According to the text about mistakes in submitting writing to journals, what was the title of the documentary that the essay was about?

◆ Excerpt to read:
- Opening Delimiter -
The truth is, though, that I have a handful of poems that were published in either small, unknown journals or just plain weird journals that now I kind of regret. I should have done more research at the time. I recently responded to a submission call I saw on Twitter. I very briefly surveyed the website before submitting. The journal accepted two of my poems, but publication date was supposed to be December 22 and I haven’t heard anything. There have also been a couple of other red flags, so I have emailed to withdraw my poems. My fault. I should have explored the website more thoroughly and thought a little bit more before submitting.

2. Submitting the Right Piece to the Wrong Journal

This is related to number 1. And it’s a mistake that yes, I have made. If you spend time researching a journal, you need to consider if your writing fits that journal’s style and audience. In my case this was more of an online Christian site that looks at pop culture from a spiritual lens, not a true literary magazine. I had written a piece about a documentary called God Loves Uganda. They were interested in the essay and I worked with an editor on it for a couple of weeks. But in the end, they decided not to run the piece. There were some changes that they wanted me to make that I was uncomfortable with. They weren’t critiquing my writing ability; they were thinking about their audience. But the truth is, I should have been thinking about their audience, too. My essay was not bad, but I pitched it to the wrong place. Lesson learned.
- Closing Delimiter -
◆ Given information:
- Opening Delimiter -
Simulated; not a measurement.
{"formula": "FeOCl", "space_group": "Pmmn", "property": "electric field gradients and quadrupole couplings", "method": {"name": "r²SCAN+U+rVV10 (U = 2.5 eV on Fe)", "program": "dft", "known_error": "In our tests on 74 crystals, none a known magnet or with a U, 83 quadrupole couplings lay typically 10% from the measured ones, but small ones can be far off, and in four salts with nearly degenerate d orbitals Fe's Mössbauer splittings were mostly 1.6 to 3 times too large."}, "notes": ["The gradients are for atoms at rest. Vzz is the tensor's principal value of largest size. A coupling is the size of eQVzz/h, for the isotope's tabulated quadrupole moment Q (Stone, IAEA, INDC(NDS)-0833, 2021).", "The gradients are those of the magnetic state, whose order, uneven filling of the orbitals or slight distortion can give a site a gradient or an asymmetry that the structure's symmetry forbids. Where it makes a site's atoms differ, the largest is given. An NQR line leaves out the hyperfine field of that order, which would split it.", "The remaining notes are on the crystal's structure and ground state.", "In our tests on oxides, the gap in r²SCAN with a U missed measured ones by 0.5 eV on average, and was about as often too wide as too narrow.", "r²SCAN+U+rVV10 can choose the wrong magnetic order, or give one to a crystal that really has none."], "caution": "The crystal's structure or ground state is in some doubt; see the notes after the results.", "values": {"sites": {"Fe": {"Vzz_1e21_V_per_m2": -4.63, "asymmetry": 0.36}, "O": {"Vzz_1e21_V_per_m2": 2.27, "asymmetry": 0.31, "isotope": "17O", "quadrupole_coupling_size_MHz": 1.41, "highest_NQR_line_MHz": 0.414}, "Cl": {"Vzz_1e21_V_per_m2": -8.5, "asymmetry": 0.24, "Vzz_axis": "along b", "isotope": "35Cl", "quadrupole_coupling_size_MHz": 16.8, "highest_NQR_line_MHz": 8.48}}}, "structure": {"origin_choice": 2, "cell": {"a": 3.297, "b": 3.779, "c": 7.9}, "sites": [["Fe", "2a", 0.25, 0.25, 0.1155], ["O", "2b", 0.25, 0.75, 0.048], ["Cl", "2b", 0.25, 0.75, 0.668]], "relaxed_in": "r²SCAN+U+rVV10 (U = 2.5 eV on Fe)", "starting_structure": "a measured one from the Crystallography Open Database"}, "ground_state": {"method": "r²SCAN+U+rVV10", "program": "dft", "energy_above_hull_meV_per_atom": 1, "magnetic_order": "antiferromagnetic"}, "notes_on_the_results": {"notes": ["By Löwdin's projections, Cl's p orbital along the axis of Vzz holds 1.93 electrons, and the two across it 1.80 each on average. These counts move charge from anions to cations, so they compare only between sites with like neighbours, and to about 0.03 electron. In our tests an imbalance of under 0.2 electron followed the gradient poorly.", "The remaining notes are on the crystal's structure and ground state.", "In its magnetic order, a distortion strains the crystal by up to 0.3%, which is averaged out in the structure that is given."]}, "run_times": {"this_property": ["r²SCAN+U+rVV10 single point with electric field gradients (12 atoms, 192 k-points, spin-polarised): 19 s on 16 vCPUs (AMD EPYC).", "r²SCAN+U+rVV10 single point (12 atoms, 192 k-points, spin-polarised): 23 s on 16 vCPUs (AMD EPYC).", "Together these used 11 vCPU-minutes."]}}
- Closing Delimiter -
◆ Task answer: God Loves Uganda